It's been a while, but the back half of "Warehouse 13" is headed to Syfy channel next week. For series fans, that means everyone dealing with the fallout from Artie's (Saul Rubinek) actions. And one of those characters who's been affected most is Artie's protege and the group's tech expert, Claudia played by Allison Scagliotti.
When we speak, she's not sure what viewers have and have not seen yet given that it's been months since the 20 episodes of season four were shot back-to-back in a 10-month block--so she treads carefully in her responses. Still, Scagliotti is excited to reveal tons of guest stars coming to the back ten episodes of the popular series including James Marsters, Anthony Head, Polly Walker, and Joel Grey. "There are very few people that I will clam up and not be able to talk to, but when I saw Mr. MC from 'Cabaret,' I squeed a little bit," she tells me, adding that she tries not to use that word because she hates it a little.
She doesn't seem like the kind of person who "sqees." During an early morning Skype chat, she seemed self-possessed and easygoing, telling me how much she was loving L.A. and lamenting that it's been a while since she's visited Seattle. It wasn't the kind of chat where the other person was there to sell the show--she genuinely seemed to just enjoy the opportunity to chat in the middle of her busy schedule. She smiles through much of the interview, telling me that in her own time she's singing and playing guitar, even making an appearance in an upcoming music video for the Chicago band Bummer. Her "Warehouse 13" work keeps her schedule packed for a large part of the year, but that hasn't stopped the actress from appearing in "Bones" this season and tonight's episode of "Person of Interest," and joining Felicia Day and Wil Wheaton on "Tabletop."

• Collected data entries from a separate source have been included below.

Calculated properties

We ran HSE06+D3(BJ) on Zr$_3$PTe$_{14}$ (P1) (two solute atoms far from each other) and found that its computed HOMO-LUMO gap is 0.000 eV.

We ran PBEsol+DMFT on a Fe dopant on a Cu site in CuRhSe$_4$ (P2/m) (substitution level 1/4) and found that its maximum long-time d-shell magnetic moment in the paramagnetic phase is 2.810 μ_B and its max. instantaneous d moment is 2.962 μ_B.

We ran MACE-MPA-0 (machine-learned potential) on PtCo$_2$Ti (P4/mmm) and found that its shear modulus (VRH average) is 114.8 GPa, its isotropic Young's modulus in the Voigt–Reuss–Hill (VRH) scheme is 293.8 GPa, its elastic modulus C$_{11}$ is 349.3 GPa, its elastic modulus C$_{12}$ is 172.1 GPa, its elastic modulus C$_{13}$ is 170.4 GPa and its elastic modulus C$_{33}$ is 287.6 GPa.

We ran r2SCAN on GaHf$_3$C$_2$ (P6$_3$/mmc) and found that its unit-cell parameter a is 3.291 angstrom and its c is 19.19 angstrom.

We ran r2SCAN on a (110) slab of Ti$_2$La$_2$O$_7$ (film thickness ~12 Å, plane indexed on the ordered lattice, Se replacing the outermost O atoms) and found that its ionisation energy is 6.47 eV.

We ran r2SCAN on the (100) surface of FePd2Ni5 (I4/mmm) (3.6 Å film) and found that its net magnetization is 0.99 Bohr magnetons per atom.

When the (100) surface of La2FeAlO6 (I4/m) (10.8 Å film) is calculated with HISS (remark: not the ground state; doubtful: the result may have an error that comes from the set-up or the analysis), the largest single-site spin moment (m$_{max}$) is 4.197 μ_B.

When a neutral interstitial B atom in CuSr (Pnma) (32 atoms/cell) is calculated with r2SCAN+SOC, the electronic density of states near the Fermi level (within about 0.4 eV) is 0.554 states/eV per atom.

We ran OFR2 on In substituting for Cr in C15 NbCr2 (Fd-3m) (1 in 16) and found that its substitution energy E$_{sub}$ is 1.02 eV.

When a Ta dopant on a Nb site in NbTi$_3$N$_4$ (Pm$\bar{3}$m) (substitution level 1/4) is calculated with r2SCAN, the electronic density of states near the Fermi level (within about 0.4 eV) is 0.436 states/eV per atom.

When a neutral missing Bi atom in Al$_2$Bi$_2$SrO$_7$ (R32) (48 atoms/cell) is calculated with r2SCAN, the net spin magnetisation per cell is 3 μ_B and the largest single-site spin moment (m$_{max}$) is 0.733 μ_B.

We ran MS2 on AgPt$_6$Zr (P4/mmm) and found that its electronic density of states near the Fermi level (within about 0.4 eV) is 0.767 states/eV per atom.

We ran PBEsol on Al substituting for Ge in SnPtGe (F-43m) (1 in 8) (remark: doubtful) and found that its electronic density of states near the Fermi level (within about 0.4 eV) is 0.349 states/eV per atom.

When the (100) surface of CsKS (P4/nmm) (12.6 Å film) is calculated with PBEsol, the ionisation energy is 2.99 eV.

When a neutral In vacancy (site 1 of 4) in In4Ga3AlP8 (Pm) (32-atom cell, from the pure elements) is calculated with LDA (remark: doubtful: it includes the strain energy of another functional's geometry), the E$_f$ is 4.03 eV.

We ran r2SCAN on a neutral interstitial H atom in Al$_{12}$NiRu (Amm2) (28 atoms/cell) and found that its maximum host-atom displacement Δr$_{max}$ is 0.158 angstrom.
At the HSE06 on r2SCAN geometries level, an In atom (neighbours O at 1.95, 2.03, 2.04 and 2.07 Å; nearest metal In at 3.12 Å; 4.68 Å from the defect) at an O vacancy (charge +1; the missing O was bonded to 2 In and 1 Ga; nearest metals Ga at 1.9 Å, In at 2.0 Å, In at 2.7 Å, In at 3.3 Å and In at 3.5 Å) in amorphous ternary oxide containing indium and gallium in a mole ratio of 2 to 1 (remark: not checked against measurements; a learned potential made the glass; it may ionize in a larger cell; this method's Ga and In couplings were 30 to 70% too small in two measured radicals; the isotropic part lacks core polarization; this form is never the stable one in HSE06) shows an A_iso(¹¹⁵In) of 50.0 MHz, a smallest-magnitude eigenvalue of the In-115 hyperfine matrix of 48.7 MHz, a principal hyperfine parameter A_ii of ¹¹⁵In (second largest in magnitude) of 49.2 MHz and a largest-magnitude principal value of the ¹¹⁵In hyperfine tensor of 52.1 MHz.
At the LAK on r2SCAN geometries level, an In atom (neighbours O at 2.09, 2.19, 2.26 and 2.30 Å; nearest metal Zn at 2.90 Å; 1.79 Å from the defect) with the most spin in its sphere at an O vacancy holding one H (charge 0; as H on metal; the missing O was bonded to 2 In and 2 Zn; nearest metals In at 1.8 Å, In at 2.0 Å, In at 2.5 Å, Zn at 2.5 Å and Zn at 2.8 Å) in amorphous In-Ga-Zn-O (In:Ga:Zn = 5:1:6) (remark: not checked against measurements; a learned potential made the glass; it may ionize in a larger cell; the isotropic part lacks core polarization; this form is never the stable one in HSE06) shows an A_iso(¹¹⁵In) of 2630 MHz, a smallest-magnitude eigenvalue of the In-115 hyperfine matrix of 2557 MHz, a principal hyperfine parameter A_ii of ¹¹⁵In (second largest in magnitude) of 2564 MHz and a largest-magnitude principal value of the ¹¹⁵In hyperfine tensor of 2770 MHz.
At the LAK on r2SCAN geometries level, an In atom (neighbours O at 2.12, 2.12, 2.16, 2.17 and 2.19 Å; nearest metal Zn at 2.99 Å; 4.8 Å from the defect) at an O vacancy (charge +1; the missing O was bonded to 3 In and 1 Zn; nearest metals Zn at 1.8 Å, In at 2.1 Å, In at 2.1 Å, In at 2.9 Å and In at 3.1 Å) in amorphous ternary oxide containing indium and zinc in a mole ratio of 1 to 1 (remark: not checked against measurements; a learned potential made the glass; it may ionize in a larger cell; the isotropic part lacks core polarization; this form is never the stable one in HSE06) shows an A_iso(¹¹⁵In) of 58.8 MHz, a smallest-magnitude eigenvalue of the In-115 hyperfine matrix of 57.6 MHz, a principal hyperfine parameter A_ii of ¹¹⁵In (second largest in magnitude) of 57.9 MHz and a largest-magnitude principal value of the ¹¹⁵In hyperfine tensor of 60.9 MHz.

Scagliotti, a television veteran who's had guest stints on shows like "ER" and "Party Down" along with regular roles in "Drake & Josh" and "One Tree Hill" didn't expect this to be a regular gig, with the puckish Claudia starting off as a guest character early in the series' run. When I asked her what it was like bringing on guest stars to a show with an ensemble that already has its rhythm and its energy among the cast worked out, she looked back at her own start with the show: "At the beginning of my time on 'Warehouse 13,' I was that new girl--I was coming into a setup that had already found its groove. Even though they were a new show, they kind of had their routine down." But she says there's something about that cast and crew's passion for the show and fun-loving attitude that makes it easier for a newcomers to join in (although she adds that it might be a challenge sometimes for guests to keep up with them).
When I ask her what about herself has worked its way into Claudia, she says her humor, her sarcasm, and her own vulnerability are what inform Claudia's personality. "Those moments of 'How does the character deal with real conflict and real danger'" are the ones Scagliotti says most relateable to her. She tells me that the best part of the job is hearing from moms and young girls who tell her that Claudia is unapolagetically different--she makes them feel like it's okay to be smart.
She thanks "Warehouse 13" showrunner Jack Kenny and co-star Saul Rubinek for making her feel the most at home, though and helping her find her way with Claudia. Kenny (who she worked with previously on a forgotten sitcom pilot years before) offers the cast a collaborative environment on the 16-hour set, letting the performers find their way with the characters and then taking them back and workshopping them. She describes Kenny as "notorious" for being around during rehearsals, but she also says the set is such a welcome environment that early on, the process of finding Claduia's voice was an easy one because of how collaborative the series' creators were.
In the series, veteran actor Saul Rubinek plays Claudia's mentor (of sorts), and it's curious to see that relationship extend into real life, Scagliotti telling me that from her very first day on the set, Rubinek was looking out from her. In an early scene together--Claudia had just kidnapped Artie--she says she was struggling with a line and unsure of what to do next. "So I asked [Saul's] advice. And we worked on it together and right out of the gate, he treated me like a peer. He didn't speak down to me or make me feel like a fish out of water," she says. "As soon as I showed up, he made me feel like part of the family."
She says that likewise, the relationship between their characters has matured and deepened over the seasons, and that the next ten episodes will deal with mortality and with the family unit of the series figuring out how to grieve and deal with the consequences of Artie's dark side turn. It also gives "Warehouse 13" a chance to reflect on the way science fiction often finds ways to sidesep death ("Warehouse 13" has done this several times, bringing back dead characters using artifacts). "In sci-fi, there's this danger that when no one can die, then what are the stakes?" That doesn't mean some characters won't try to undo the death from the first half of season four--Scagliotti says it just won't be in the way you think.
"Warehouse 13" returns to Syfy on Monday, April 29 at 10/9 Central.